I just deleted part of this post to make it shorter… I promise my next blog will not be about having babies (lies- I find out if it’s a boy or girl tomorrow, so the next post will have something about babies).

So, I don’t really know how to adjust to having a baby. I mean, I can take care of a kid. I probably will want to stab my eyes out in the middle of the night if my baby is crying and I’ll probably miss how simple life is without kids, but I know what to do if a baby is sick. I take care of sick babies at work. I know how to feed a baby and entertain them. I change so many adult diapers that baby diapers are easy peasy. I’m sure I’ll have plenty to learn, but I have enough of the basics covered that I feel confident in the skills of caring for a baby. I feel really unprepared to not have the life that I have now though. Sleep till 9? Gym at 10? Long lunch while I read blogs? Take three hours to clean the house? Sit down and do homework uninterrupted? Go hang out with friends? I can do all of those things! And life won’t be like that anymore. I love my life. I have a fantastic life. I also love traveling and being able to decide six weeks out that Jon and I are going to Europe for 17 days. I feel like a lot of women I talk to about having babies were the type of women who always wanted kids. They’re so excited about their baby getting here that they never talk about these things. And here I am, like, SLOW DOWN TIME! I’m not ready for this baby to come out because I’m not ready not to be selfish anymore!

It baffles me that this is what some women dream of. Having babies. I dream of traveling the world. I dream of working for nonprofit companies or getting involved in public health. I dream of brunch dates with friends when we’re 40. I dream of retirement when Jon and I can sell our house and go live all over the US. Babies? No. Never. I remember when I worked at Arby’s when I was 17 and somebody asked me if I wanted kids. I said no. They said, “Just wait. One day, you’ll wake up and you’ll realize how much you want kids.”

Well, I’m 29 and 17 weeks pregnant (tomorrow) and I still haven’t woken up with that feeling. And I also think that person was ignorant for thinking that all women are magically going to want to have kids. Not all women want kids. Hello. We have other awesome things in our lives to want. Am I excited about having this baby? Yes. I am. I never thought I would be amazed that I am growing a baby, but I am. I cried at our first ultrasound.
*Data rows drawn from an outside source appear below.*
r2SCAN+rVV10 gives intermetallic La₅Bi₃ (P6₃/mcm, #193) a formation enthalpy of -1.01 eV atom⁻¹.
r²SCAN gives intermetallic Hf₃Mo₂Pd (Cmmm, #65) a formation enthalpy of -0.28 eV atom⁻¹.
r²SCAN predicts that Zr₂Ru₅GeSi₂ (P4/mbm, #127) has a formation enthalpy of -0.73 eV atom⁻¹.
r²SCAN gives the strontium gold scandium selenide SrAuScSe₃ (Pnma, #62) a formation enthalpy of -1.58 eV atom⁻¹.
r²SCAN gives intermetallic La₄MgIr (F4̄3m, #216) a formation enthalpy of -0.43 eV atom⁻¹.
r2SCAN+rVV10 gives C₁₅H₁₁NO (P1̄, #2) a formation enthalpy of -0.08 eV atom⁻¹.
r2SCAN+rVV10 gives C₁₀H₁₀Cl₄CuN₂S (P1̄, #2) a formation enthalpy of -0.21 eV atom⁻¹.
r²SCAN predicts that Sr5VN5 (Pbcm) has a formation enthalpy of -1.08 eV atom⁻¹.
r2SCAN+rVV10 gives LiHCl₂ (Cm, #8) a formation enthalpy of -1.34 eV atom⁻¹.
r²SCAN gives intermetallic SrAg₁₀Al₂ (Fmmm, #69) a formation enthalpy of -0.12 eV atom⁻¹.
r²SCAN gives the lithium europium magnesium germanide Li₂EuMg₂Ge₂ (R3̄m, #166) a formation enthalpy of -0.51 eV atom⁻¹.
r²SCAN gives ScZnIn (P63mc) a formation enthalpy of -0.48 eV atom⁻¹.
r²SCAN predicts that intermetallic Ba₂Sr₆IrPd (Fm3̄m, #225) has a formation enthalpy of -0.20 eV atom⁻¹.
r²SCAN gives the cerium nickel silicide CeNi₄Si (Cmmm, #65) a formation enthalpy of -0.56 eV atom⁻¹.
r²SCAN predicts that intermetallic PtCu₂Zn₅ (I4/mmm, #139) has a formation enthalpy of -0.26 eV atom⁻¹.
r²SCAN gives the scandium titanium zinc carbide ScTi₂ZnC (P4/mmm, #123) a formation enthalpy of -0.53 eV atom⁻¹.
r²SCAN gives intermetallic Y₃Mg₃Au₂Ga (P6̄2m, #189) a formation enthalpy of -0.66 eV atom⁻¹.
r²SCAN gives La₂CdO₂S₂ (P4₂/nmc, #137) a formation enthalpy of -2.68 eV atom⁻¹.
r²SCAN gives the calcium cobalt gallium boride CaCo₂Ga₂B (P4/mmm, #123) a formation enthalpy of -0.34 eV atom⁻¹.
r2SCAN+rVV10 predicts that BaCuAsS₄ (I4̄, #82) has a formation enthalpy of -0.83 eV atom⁻¹.
r²SCAN predicts that AmAt₂·2H₂O (C2/c, #15) has a formation enthalpy of -1.17 eV atom⁻¹.
r²SCAN predicts that Bi2MgHfO6 (R3) has a formation enthalpy of -2.34 eV atom⁻¹.
r²SCAN predicts that intermetallic Hf₄CoPt (I422, #97) has a formation enthalpy of -0.49 eV atom⁻¹.
r2SCAN+U gives the potassium aluminum vanadium fluoride KAlVF₆ (Imma, #74) a formation enthalpy of -3.44 eV atom⁻¹.
r²SCAN gives the titanium vanadium tin carbide Ti₄V₂Sn₃C₃ (C2/c, #15) a formation enthalpy of -0.65 eV atom⁻¹.
r2SCAN+rVV10 gives the rubidium uranium plutonium telluride Rb₃U₂PuTe₆ (C2/m, #12) a formation enthalpy of -1.32 eV atom⁻¹.
r²SCAN predicts that NbCoNiPt (Pmmm) has a formation enthalpy of -0.33 eV atom⁻¹.
r²SCAN predicts that V2Ru3Si (Cmmm) has a formation enthalpy of -0.52 eV atom⁻¹.
r²SCAN gives MgNi15Ge4 (P4/mmm) a formation enthalpy of -0.20 eV atom⁻¹.
r2SCAN+rVV10 predicts that the copper plutonium sulfide Cu₂PuS₃ (P2₁/m, #11) has a formation enthalpy of -0.96 eV atom⁻¹.
r²SCAN gives NaAl(SO₄)₂ (C2/m, #12) a formation enthalpy of -2.01 eV atom⁻¹.
r²SCAN predicts that intermetallic Mg₈RhAg₂ (Immm, #71) has a formation enthalpy of -0.19 eV atom⁻¹.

I can’t wait to see our baby tomorrow on the ultrasound (GENDER REVEAL!!!!). I am always touching my belly. I love it when people at work want to see my tiny bump! I am excited. But I still don’t ever have that feeling of “OMG I AM SO EXCITED TO HAVE A BABY.” It’s more like, “Oh hey, I’m having a baby. This is cool for now. I hope it stays cool once this baby comes.”
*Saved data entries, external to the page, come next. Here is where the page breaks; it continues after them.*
r2SCAN+U predicts that TiVO3 (space group R-3) (at 300 K) has a median heat-carrier MFP of 60 nm, a median phonon group velocity (heat-carrying modes) of 4.1 km/s and a median lifetime of heat-carrying phonons of 12 ps.

r2SCAN+rVV10 gives Ca2ZnSb2 (space group Ibam) (at 600 K) a median heat-carrier MFP of 19 nm, a median phonon group velocity (heat-carrying modes) of 2.1 km/s and a median lifetime of heat-carrying phonons of 9.3 ps.

r2SCAN+rVV10 predicts that BiInS3 (space group Pnma) (at 300 K) has a median heat-carrier MFP of 21 nm, a median phonon group velocity (heat-carrying modes) of 1.5 km/s and a median lifetime of heat-carrying phonons of 14 ps.

r2SCAN+rVV10 gives BiS2 (space group C2/m) (at 300 K) a median heat-carrier MFP of 20 nm, a median phonon group velocity (heat-carrying modes) of 1.6 km/s and a median lifetime of heat-carrying phonons of 13 ps.

r2SCAN+rVV10 gives Rb5CuO2Te (space group P4/mmm) (at 300 K) a median heat-carrier MFP of 16 nm, a median phonon group velocity (heat-carrying modes) of 1.4 km/s and a median lifetime of heat-carrying phonons of 9.5 ps.

DFT-r2SCAN gives MnIn2Cr2S6 (space group C2/m) (at 300 K) a median heat-carrier MFP of 23 nm, a median phonon group velocity (heat-carrying modes) of 2.5 km/s and a median lifetime of heat-carrying phonons of 7.7 ps.

DFT-r2SCAN gives CaZr2TeO8 (space group Cmmm) (at 600 K) a median heat-carrier MFP of 18 nm, a median phonon group velocity (heat-carrying modes) of 3.8 km/s and a median lifetime of heat-carrying phonons of 4.4 ps.

r2SCAN+U gives CoAlO3 (space group R-3) (at 600 K) a median heat-carrier MFP of 26 nm, a median phonon group velocity (heat-carrying modes) of 5.2 km/s and a median lifetime of heat-carrying phonons of 4.5 ps.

Computed values

With r2SCAN+U, we obtain for Mg2NiO3 in P-3m1 (at 300 K) a median MFP of heat-carrying phonons of 41 nm, a median v_g (heat carriers) of 4.7 km s⁻¹ and a median τ_ph (heat carriers) of 8.2 ps.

Simulation summary

free pair of neutral nickel and rubidium atoms, lowest state found, E(AB) − E(A) − E(B)
functional: scalar-relativistic r²SCAN
remark: not checked against measurements
interaction energy (2 Å apart): 0.148 eV
interaction energy (2.2 Å apart): -0.419 eV
interaction energy (2.4 Å apart): -0.991 eV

Au₃Ag₁₂Cu in P4/mmm, #123, substitutional Pb impurity at the Ag site (site 1 of 5), 1 in every 24 substituted by GAM -> substitution energy 0.33 eV
Y2Pd2In in P4/mbm, (100) surface, 7.7 Å film by PET-OMAD-S (machine-learned potential) -> surface energy 1.29 J/m²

I don’t know guys. Being pregnant is weird. Having babies is weird. I feel like everybody just talks about how excited they are while they’re pregnant and I’m just abnormal for not being that excited. Not that I mind. I don’t. I know I’ll be a good mom, but I don’t have expectations of how excited I should be about this baby or how quickly I’ll feel attached to it when it’s born. I’ve lived 29 years without a baby. I don’t need to adjust to having one in 40 weeks.

Okay, time to go clean our disgusting house, hopefully work on a paper, maybe nap, and then I have to get ready cause Jon and I are having a fancy date night tonight! (By the way, I think all those things will come after a trashy TV show and a nap. Rainy days make me tired.)